I’d be happy to collaborate with other people who are similarly interested in building up donation matching pools and/or seed prizes.
The idea of regularly talking to GWWC members makes me want to plug the EA Buddy System. The goals are much the same, it’s just decentralized and volunteer-based. Is it worth coordinating with GWWC on this, e.g. coming up with a set of suggestions that EA buddies can talk about with GWWC members?
I like the EA Buddy system and would be happy to see it promoted to GWWC members in some form, but I feel it’s slightly different from what we are going for here.
Many GWWC members don’t identify as ‘EAs’ and want to be talked to about GWWC issues specifically by someone highly knowledgable.
I expect someone who works on this every day to become very skilled at having these conversations.
These are good points.
Is there a reason this couldn’t be done with FHI funding? If FHI believed that this was the best use of an additional [however much it takes to hire an assistant], then an unrestricted donation of that amount would make it happen. If not, it’s much less clear that this would be a good idea.
It could probably be done through FHI funding, but it would be considerably more expensive and might be blocked by the university.
Why is that?
The university charges major overhead on all salaries (50-100%). It has regulations about who can get PAs, how much time they get, what they can do, how much they must be paid. We are talking about an 800 year old institution here.
Also, the FHI mainly focuses on raising academic grants, and it’s hard to use these to cover a PA.
Are there currently any posters/brochures for EA, Givewell, GWWC etc.?
Edit: thanks guys, glad to know these exist. Will probably print a few to dot around my university.
There are Giving What We Can ones here: https://drive.google.com/#folders/0B5tNAaAvGxc9Q0c4TGtMeGhsU1E
They are slightly out of date but mostly relevant.
There’s a .impact project to design ones, with some entries.
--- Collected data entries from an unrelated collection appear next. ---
Simulation summary

formula & symmetry & functional & remark & magnetic moment [μB/atom] \\
\hline
C$_{3}$CoN$_{3}$Sr$_{3}$ & P6$_{3}$/m & r2SCAN & - & 0.00 \\
GeTi$_{2}$ & I4/mmm & r2SCAN+rVV10 & - & 0.00 \\
Ga$_{2}$SrTe$_{4}$ & Cccm & HSE06 & - & 0.00 \\
La3BO3N2 & Pnma & r2SCAN & - & 0.00 \\
Zr3TiO8 & I-42m & HSE06 & - & 0.00 \\
CsAgCO3 & Ibca & r2SCAN & - & 0.00 \\
PuPd8 & I4/mmm & r2SCAN & the magnetic order is undecided & 0.00 \\
lead-tin yellow type I (Pb$_{2}$SnO$_{4}$) & P4$_{2}$/mbc & HSE06 & - & 0.00 \\
Al8Si & I4/mmm & r2SCAN & - & 0.00 \\
Y4HgSe2 & Cmcm & r2SCAN+rVV10 & - & 0.00 \\
Pd$_{5}$Sr & P6/mmm & r2SCAN & - & 0.00 \\
pyrophanite (manganese metatitanate) & - & r2SCAN+U & - & 0.00 \\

Computed values

Task: estimate the LDA result for the WTaN2 (11-20) surface in P3m1 (film 6.0 angstroms in thickness).
Answer: vacuum work function 4.17 eV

DFT results

crystal; space group; case; expt.; theory; calculated widest band gap in the vicinity of the Fermi level [eV]; calculated gap between the highest occupied and lowest unoccupied levels [eV]
ordered Ge0.5Si2.5N4; I-4; substitutional S impurity at the N site (S_{N}) (next to 1 Ge and 2 Si), 1/16 substitution; -; PBE+D3(BJ); 1.551; 0.000
GaSc2N3; P-3m1; substitutional Sn impurity at the Ga site (Sn_{Ga}), 1/4 substitution; -; LDA; 0.734; 0.000
ZrSiO4 (zirconium orthosilicate); F-43m; substitutional Al impurity at the Si site (Al_{Si}), 1/4 substitution; undoped ZrSiO4 (body-centred tetragonal, I41/amd): band gap 6.5 eV (approximate); GGA-PBEsol; 4.907; 0.000
HgSO4; -; Ga substituting for Hg in a sheet, 1 in 4; -; MS2; 1.411; 0.544
RbMnSb; P4/nmm; substitutional Mg impurity at the Mn site (Mg_{Mn}), -1.5% biaxial strain in the (001) plane (indexed on the ordered cell), 1 in 8; -; BLYP; 0.510; 0.510
CsCaCl3 (cesium calcium chloride); Cmmm; biaxially strained by -1.5% in the ordered crystal's own (110) plane; -; HSE06+D3(BJ)-ATM; 6.697; 6.697
ordered Mg0.375Zn0.625O; Cm; neutral O monovacancy (V_{O}) (site 4 of 6), simulation box of 32 atoms; -; HSE; 3.005; 3.005
Ga5InN6; R3; -; -; HSEsol; 2.542; 2.542
YSc2AlN4; C2; substitutional Ge impurity at the Al site (Ge_{Al}) (site 2 of 2), with 25% germanium; -; GGA-PBEsol; 0.234; 0.000
γ-copper iodide; F-43m; -; band gap 3.0 eV (approximate); LDA; 1.016; 1.016
CsRbTeBr6; F-43m; -; -; r²SCAN; 2.304; 2.304
Sc2GaAlO6; R3; -; -; HSEsol; 6.209; 6.209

G₀W₀@r2SCAN run on potassium hexachlorotantalate(V) (KTaCl₆) in C2/c finished: calculated smallest vertical QP gap minus fundamental QP gap (G₀W₀ without e–h interaction) = 0.02 eV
DFT results

Compound	Space group	System	Method	Remark	Vacuum work function [eV]
tetragonal W5Ta3	P4/mmm	(110) slab, 11.3 Å thick	r²SCAN+SOC	-	4.8
hexagonal CaSr3Ba3	P63/m	(0001) slab, 3.4 Å thick	DFT-r2SCAN	-	2.5
orthorhombic AgW7	Cmmm	(100) slab, 6.3 Å thick	DFT-r2SCAN	-	4.2
rhombohedral ordered NiTe0.5Se1.5	R-3m	two-dimensional (2D) nanosheet, layer count 1	DFT (LDA)	-	4.8
Ga2Sr2BaSi2	-	(010) thin film, thickness: approx. 12 Å, indexing: ordered cell, substitution: Ca for outermost Ba	rev-vdW-DF2	-	3.5
Ba2Pd6AlSb	R-3m	(11-20) surface, 10.3 Å film	DFT-r2SCAN	doubtful: the cell's symmetry or starting geometry may have kept it from a lower structure	3.9
TaPtSe3Te	Cm	sheet, 1 layer	DFT (LDA)	doubtful	4.6
tetragonal Mo5Ta4	I4/mmm	(110) slab, 20.3 Å thick	r²SCAN+SOC	-	4.7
Computed values

## Ir-Cu-Zn compound Ir2CuZn8 (Immm, #71)
r²SCAN results
density of states at the Fermi energy including spin-orbit interaction: 0.33 per eV per atom
cohesive energy per atom with spin-orbit coupling (SOC): 2.73 eV per atom

## Na2ZrMo3O12 (sodium zirconium molybdenum oxide) (C2/c, #15)
r2SCAN shifted to the HSE06 gap results
static refractive index n(0): 2.12
clamped-ion dielectric permittivity ε(∞): 4.51
refractive index at 589 nm: 2.19
optical birefringence (λ → ∞): 0.079
optical birefringence at 589 nm: 0.087
Abbe value: 24

## CaRhGe (calcium rhodium germanide) (P4/nmm, #129)
r²SCAN results
absorption cross section per unit volume of a small sphere in water from 400 to 700 nm: 19 μm²/μm³
absorption cross section per unit volume of a small sphere in water from 700 to 1350 nm: 7.0 μm²/μm³

## Ca-Cu-Al compound Ca2CuAl (Amm2, #38)
r²SCAN results
energy width ΔE of the hyperbolic window: 0.00 eV
mean interband ε″ (800–2500 nm): 23

## Ca-Nb-Rh compound CaNbRh (P4/nmm, #129)
r2SCAN+rVV10 results
bare intraband plasma frequency ħω_p: 3.35 eV
unscreened plasma energy (minimum over polarisation directions): 2.32 eV
lowest-energy plasmon: 10.70 eV
solar absorptance αs (opaque): 42 %
fraction of daylight transmitted by a 10-nm-thick film: 19 %
energy width ΔE of the hyperbolic window: 0.00 eV

## MgGa2TiO6 (magnesium gallium titanium oxide) (R3, #146)
HSE06 results
computed band gap: 5.1 eV

## ErYO2Se (P3m1)
r²SCAN results
ΔHf: -3.5 eV per atom

## Ba-Cu-Sn compound BaCu9Sn4 (I4/mcm, #140)
r²SCAN results
N(EF): 0.18 per eV per atom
Compound & Symmetry & System & Functional & Remark & Result \\
\hline
AgCuSn & F$\bar{4}$3m & - & DFT (PBE) & - & density of states N(E) averaged over approximately E$_F$ ± 0.2 eV 0.368 states/eV per atom; mean carrier speed at the Fermi energy 11.27 10⁵ m/s \\
La$_2$C & R$\bar{3}$m & - & DFT (PBE) & - & density of states N(E) averaged over approximately E$_F$ ± 0.2 eV 0.743 states/eV per atom; mean carrier speed at the Fermi energy 3.790 10⁵ m/s \\
B2 CaCd & Pm-3m & - & r2SCAN meta-GGA & - & density of states N(E) averaged over approximately E$_F$ ± 0.2 eV 0.654 states/eV per atom; arithmetic mean of the Voigt and Reuss shear moduli 21.25 GPa; Hill-averaged Young's modulus 52.85 GPa; stiffness matrix element C11 49.98 GPa; stiffness matrix element C12 26.49 GPa; stiffness matrix element C44 31.60 GPa \\
WNb & Pm$\bar{3}$m & fixed WMo cell & DFT-LDA & - & density of states N(E) averaged over approximately E$_F$ ± 0.2 eV 0.490 states/eV per atom; mean carrier speed at the Fermi energy 9.721 10⁵ m/s \\
hcp Mg & P63/mmc & at 2 GPa & DFT-LDA & doubtful & density of states N(E) averaged over approximately E$_F$ ± 0.2 eV 0.342 states/eV per atom \\
hafnium disilicide & Fddd & - & DFT (PBE) & - & density of states N(E) averaged over approximately E$_F$ ± 0.2 eV 0.305 states/eV per atom \\
D022 vanadium trialuminide & - & [110] axis strained uniaxially by +3% & DFT-LDA & doubtful & density of states N(E) averaged over approximately E$_F$ ± 0.2 eV 0.204 states/eV per atom \\
CsCl-type TiOs & - & - & DFT-LDA & - & density of states N(E) averaged over approximately E$_F$ ± 0.2 eV 0.219 states/eV per atom; Drude plasma energy ħω_p averaged over directions 4.927 eV; direction-averaged resistivity scaling figure of merit (ρ$_{0λ}$) 16.65 10⁻¹⁶ Ω m² \\
NbMoCSi & P3m1 & - & DFT (PBE) & - & density of states N(E) averaged over approximately E$_F$ ± 0.2 eV 0.699 states/eV per atom; mean carrier speed at the Fermi energy 2.732 10⁵ m/s \\
Pt2In3 & P-3m1 & - & r2SCAN meta-GGA & - & density of states N(E) averaged over approximately E$_F$ ± 0.2 eV 0.215 states/eV per atom; Drude plasma energy ħω_p averaged over directions 5.394 eV; Drude plasma frequency for light polarized in the basal plane 5.897 eV; ω$_p$ ∥ c 4.209 eV; direction-averaged resistivity scaling figure of merit (ρ$_{0λ}$) 18.56 10⁻¹⁶ Ω m²; ρ$_{0λ}$ within the basal plane 15.76 10⁻¹⁶ Ω m² \\
beta-LiAg & Pm$\bar{3}$m & - & DFT (PBEsol) & - & density of states N(E) averaged over approximately E$_F$ ± 0.2 eV 0.294 states/eV per atom; mean carrier speed at the Fermi energy 9.078 10⁵ m/s; Drude plasma energy ħω_p averaged over directions 7.677 eV; direction-averaged resistivity scaling figure of merit (ρ$_{0λ}$) 9.424 10⁻¹⁶ Ω m² \\
Ti$_3$AlB & Pm$\bar{3}$m & - & TPSS & - & density of states N(E) averaged over approximately E$_F$ ± 0.2 eV 0.591 states/eV per atom \\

If I read this recent blog post correctly, it sounds like GiveWell are concerned about bumping into the room for more funding ceiling for some of their top charities. Would this be a point against trying to recruit more donors and in favour of encouraging new projects to start up? (or promoting causes that GW doesn’t really cover, such as nonhuman animals or xrisk).
Has there been A/B testing of the messaging for the book launches? It’d be a huge missed opportunity if, for example, the books hammer on the standard drowning child thought experiment type opportunity cost arguments if an excited altruism perspective turns out to be more effective for getting people to actually take action. (For example, the entire last chapter of Martin Seligman’s book Learned Optimism is basically about how being altruistic makes people happier. He analogizes donating to charity and volunteering to “moral jogging”—somewhat unpleasant in the short run but good for your happiness in the long run.)
Thanks for taking the time to put this together, Rob. I’m interested in the pamphleting angle, especially as someone who has studied pro-veg pamphleting in length and who is researching it further. I’d be interested in hearing if you have any plans to study EA pamphleting in any amount of depth.